How to manage stress at work when you've already decided to leave
The stress doesn't get easier when you've decided to leave — not immediately, and not in the way you might hope. Knowing the exit is coming gives you something to orient toward, but it also introduces a specific new friction: the gap between where you are and where you've already mentally arrived. You're still there. You're still showing up. But the investment that used to make it feel worth the cost has already started somewhere else.
There's a specific quality to the stress of knowing. You've made the decision, or something close to it. The exit is somewhere on the horizon — maybe six months out, maybe a year. And rather than the certainty making things easier, as you might have hoped, it introduces a new and particular friction: the gap between where you are and where you've already mentally arrived.
The stress of the in-between is different from the stress of not-knowing. Not-knowing has its own weight, but it also has a quality of open-endedness — the situation could change, something might shift, there's a theoretical resolution you're still hoping for. The stress of knowing-but-not-yet-gone doesn't have that release valve. You know how this ends. You just have to get there. And the distance between here and there is where the stress lives, every day, for however long the transition takes.
Why this stress is different from regular work stress
Regular work stress has a quality of investment in it. You care about the outcome. The pressure is partly self-generated because the result matters to you. The stress of knowing-but-not-leaving is structurally different: you've already withdrawn the investment, but the obligation remains. You still have to produce. You still have to be present in meetings. You still have to manage the relationships, hit the targets, navigate the politics. But the part of you that used to make this feel worthwhile has already started somewhere else.
This creates a specific form of fatigue that isn't well-described by burnout in its classic sense, even if burnout is part of what brought you here. It's more like the exhaustion of sustained performance — of showing up to something you're no longer in, of generating energy for a situation your nervous system has already moved on from. You're there, but you're not. And that gap costs more energy than most people expect it to. It's not the workload that's most draining; it's the daily management of the distance between your inner state and your outer performance.

EXERCISE DETAILS:
Decide whether each of the following statements agrees with the article on work stress after deciding to leave. Reply yes or no for each, and quote the words of the article that settle the matter.
1. The stress becomes easier immediately once the decision to leave has been made.
2. In regular work stress, the pressure comes partly from the person because the result matters to them.
3. The workload is the most draining part of the situation.

INPUT DATA:

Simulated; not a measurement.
{"formula": "BaSbO3", "space_group": "R-3", "property": "Bader charges", "method": {"name": "r²SCAN, with Bader's analysis of the density", "program": "our DFT code", "known_error": "In our tests on over 100 crystals, our DFT code's and VASP's mean charges of an element differed by 0.01 e in the median, and by about 0.3 e at most, in perchlorates, where our DFT code's match a calculation with all the electrons."}, "notes": ["Sites are numbered by element in the order of the structure's list, and are given only where an element's atoms differ by 0.05 e or more.", "A Bader charge is not an oxidation state: in a salt it's usually smaller, and in an alloy it also counts how the atoms share the space.", "Our own script averages the atoms' charges, and gives any maximum of the density on a bond between two like atoms of a non-metal or metalloid to those atoms.", "The values leave out spin–orbit coupling."], "values": {"mean_charges_e": {"Ba": 1.6, "Sb": 2.5, "O": -1.37}, "charges_of_unlike_sites_e": {"Sb1": 2.07, "Sb2": 2.93}, "mean_basin_volumes_Å3": {"Ba": 22.9, "Sb": 11.7, "O": 13.9}}, "structure": {"cell": {"a": 6.007, "c": 14.652}, "sites": [["Ba", "6c", 0, 0, 0.2502], ["Sb", "3a", 0, 0, 0], ["Sb", "3b", 0, 0, 0.5], ["O", "18f", 0.0192, 0.4816, 0.2457]], "relaxed_in": "r²SCAN", "starting_structure": "a calculated one from the Open Quantum Materials Database"}, "ground_state": {"method": "r²SCAN", "program": "our DFT code", "energy_above_hull_meV_per_atom": 69, "magnetic_order": "none"}, "notes_on_the_results": {"notes": ["The remaining notes are on the crystal's structure and ground state.", "At its size, the gap in r²SCAN is typically 20 to 40% too narrow, by our tests, and can be under half the real one."]}, "run_times": {"this_property": ["Our DFT code, r²SCAN single point with Bader charges (10 atoms, 7×7×7 k-mesh): 18 s on 4 vCPUs (AMD EPYC)."]}}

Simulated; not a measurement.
{"formula": "RbK2CoO4", "space_group": "I-42m", "property": "band gap", "method": {"name": "HSE06, without phonons or spin–orbit coupling", "program": "dft", "known_error": "In our tests on 44 magnetic insulators of 3d metals, HSE06 missed the measured gap, mostly an edge of absorption, by 0.7 eV on average, and was usually too wide."}, "notes": ["Whether the gap is direct is judged in the zone of the magnetic cell, which is 4 times as large as the crystal's primitive cell and folds its bands.", "The remaining notes are on the crystal's structure and ground state.", "r²SCAN+U can choose the wrong magnetic order, or give one to a crystal that really has none."], "structure": {"cell": {"a": 6.367, "c": 7.318}, "sites": [["Rb", "2a", 0, 0, 0], ["K", "4d", 0, 0.5, 0.25], ["Co", "2b", 0, 0, 0.5], ["O", "8i", 0.1725, 0.1725, 0.3949]], "relaxed_in": "r²SCAN+U (U = 2.3 eV on Co)", "starting_structure": "a calculated one from the Alexandria database"}, "values": {"band_gap_eV": 2.38, "gap_type": "indirect, but nearly direct", "least_direct_gap_eV": 2.4, "sizes_of_the_largest_moments_within_atomic_spheres_μB": {"Co": 2.42, "O": 0.29}}, "ground_state": {"method": "r²SCAN+U", "program": "dft", "energy_above_hull_meV_per_atom": 88, "band_gap_eV": 1.35, "magnetic_order": "antiferromagnetic"}, "run_times": {"this_property": ["HSE06 single point with band energies (32 atoms, 16 k-points, bands at 3 k-points, spin-polarised): 97 s on 32 vCPUs (Intel Xeon)."]}}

WRITTEN RESPONSE:
1. No: "The stress doesn't get easier when you've decided to leave — not immediately, and not in the way you might hope."
2. Yes: "The pressure is partly self-generated because the result matters to you."
3. No: "It's not the workload that's most draining; it's the daily management of the distance between your inner state and your outer performance."